A CBI official said they had received a notification from the Assam government to take over the inquiry and would shortly register cases in this connection.
CBI sources said the bureau would initially investigate seven cases, adding that the two sides had registered 309 cases, including 225 in Kokrajhar district alone, with the police.
The team had yesterday collected details about the riots from the police top brass in Guwahati.
In Dhubri district, political leaders have reacted strongly to the attacks on Muslims during the riots.
AGP leader Tazmul Haque said there was no reason to continue curfew in Dhubri district as the situation had improved in lower Assam. “The holy month of Ramazan started last month, with 20 days passing amid tension. Curfew should be lifted immediately and the people allowed to mingle and defuse tension.”
Leaders from other parties echoed Haque and demanded lifting of curfew.
Dhubri Bar Association president Fazlul Haque Sarkar, while terming the recent violence as ethnic cleansing of Muslims, said it had its roots to a similar drive in 1993 by the Bodos that displaced lakhs of Muslims from various districts of lower Assam followed by the attacks on Adivasis and non-Bodos.
“This is an agenda of the Bodos to drive Muslims out of BTAD and this was the ugliest-ever riots. The Centre and the state government failed miserably to control the situation for days,” he said.

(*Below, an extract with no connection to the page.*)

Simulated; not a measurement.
{"formula": "Fe2B", "space_group": "I4/mcm", "property": "dilute substitutional solute", "of": {"solute": "Y", "on_the_site_of": "Fe"}, "method": {"name": "r²SCAN supercell, relaxed in a fixed cell and corrected for its strain", "program": "dft", "known_error": "In pure non-magnetic metals, plain r²SCAN missed 22 measured heats of solution by 0.13 eV on average and up to 0.5, 32 changes of volume by 0.6 Å³ and up to 3.8, with transition metals' the worst, and 18 bindings with a vacancy by 0.07 eV and up to 0.2, and all three heats at saturation were 0.3 to 0.7 eV too high; no compound was checked; no magnet was checked in this functional."}, "notes": ["One atom of Y took the place of one of Fe in a ferromagnetic supercell of 96 atoms that repeats every 10.2 Å, and the atoms were relaxed in the fixed cell.", "No site between the atoms was calculated. Each relaxation kept its starting symmetry, so a lower form with less would have been missed. Zero-point motion and the entropy of vibrations are left out.", "The remaining notes are on the crystal's structure and ground state.", "r²SCAN can give a metal moments that are too large, or that the real one lacks, and can choose the wrong order."], "caution": "The crystal's structure or ground state is in some doubt; see the notes after the results.", "structure": {"cell": {"a": 5.09, "c": 4.238}, "sites": [["Fe", "8h", 0.1675, 0.6675, 0], ["B", "4a", 0, 0, 0.25]], "relaxed_in": "r²SCAN", "starting_structure": "a measured one from the Crystallography Open Database"}, "values": {"replaces": "Fe", "heat_of_solution_from_its_element_eV": 3.32, "chemical_potential_of_the_replaced_atom_for_that_heat_from_its_element_eV": -0.19, "heat_of_solution_at_saturation_eV": 4.11, "change_of_volume_Å3_per_solute_atom": 14.1, "solute_moment_μB": -0.1}, "ground_state": {"method": "r²SCAN", "program": "dft", "energy_above_hull_meV_per_atom": 0, "magnetic_order": "ferromagnetic"}, "notes_on_the_results": {"notes": ["Its heat of solution on Fe is 3.32 eV, counted from hcp Y (space group P6_3/mmc, ferromagnetic in r²SCAN, unlike the real metal; the moments lower it by about 40 meV per atom). That is for the growth of the host that favours the solute most, with a chemical potential, counted from the element at 0 K, of −0.19 eV for Fe, in equilibrium with solid Fe₃B₂ from OQMD. At saturation the heat on Fe is 4.11 eV, with chemical potentials, counted from the elements at 0 K, of −0.60 eV for Y and 0.00 eV for Fe, in equilibrium with elemental Fe and solid YFeB₄ from the Materials Project. The higher that is, the less dissolves there. The other elements' sites weren't calculated, and may be cheaper.", "Relaxing moves the nearest atoms: 4 B by 0.25 Å outwards on average; 3 Fe by 0.10 to 0.21 Å outwards. By the cell's stress and the host's bulk modulus, each atom of Y would swell the crystal by 14.1 Å³, or 154% of a mean atom's volume. For the fixed cell's strain, 0.11 eV has been taken off its energy there. For so large a misfit, larger cells changed the heats by up to 0.2 eV in our tests. The Y has a moment of 0.15 μB, against the host's. It changes the crystal's net moment by −4.83 μB.", "The remaining notes are on the crystal's structure and ground state.", "Learned potentials relaxed some other structures of this formula and put them higher, and DFT didn't calculate them, so one may still be lower."]}, "run_times": {"this_property": ["Choice of a supercell: 2 s on 16 vCPUs (Intel Xeon).", "r²SCAN single point, 4 runs (spin-polarised): from 48 s (6 atoms, 3,200 k-points) to 11 min (96 atoms, 200 k-points) on 16 vCPUs, summing to 14 min.", "r²SCAN relaxation in a fixed cell, 2 runs (96 atoms, 16 k-points, spin-polarised): 2.4 min (5 steps) and 3.3 min (6 steps) on 16 vCPUs (AMD EPYC).", "Together these used 5.1 vCPU-hours.", "Its runs, timed or not, include those on the perfect crystal, but not any shared ones behind its elements' energies and its competing phases."]}}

He said the Congress should review its alliance with the BPF, seize all illegal arms from Bodo rebels and amend the Bodo treaties to incorporate clauses about protection of lives and property and all-round development of non-Bodos, including Muslims. Dhubri district AIUDF president Aminur Rahman Ahmed said imposition of curfew could not help prevent Bangladeshi infiltration into the district.
Resenting the branding of displaced Muslims as Bangladeshis and blaming them for the violence, Ahmed said if that was true, how could so many Bangladeshis cross the fenced border manned by BSF.
Ahmed and many other political and apolitical leaders and citizens also voiced similar resentment in the all-party and citizens’ meet addressed by AICC general secretary and in-charge of Assam Digvijaya Singh yesterday.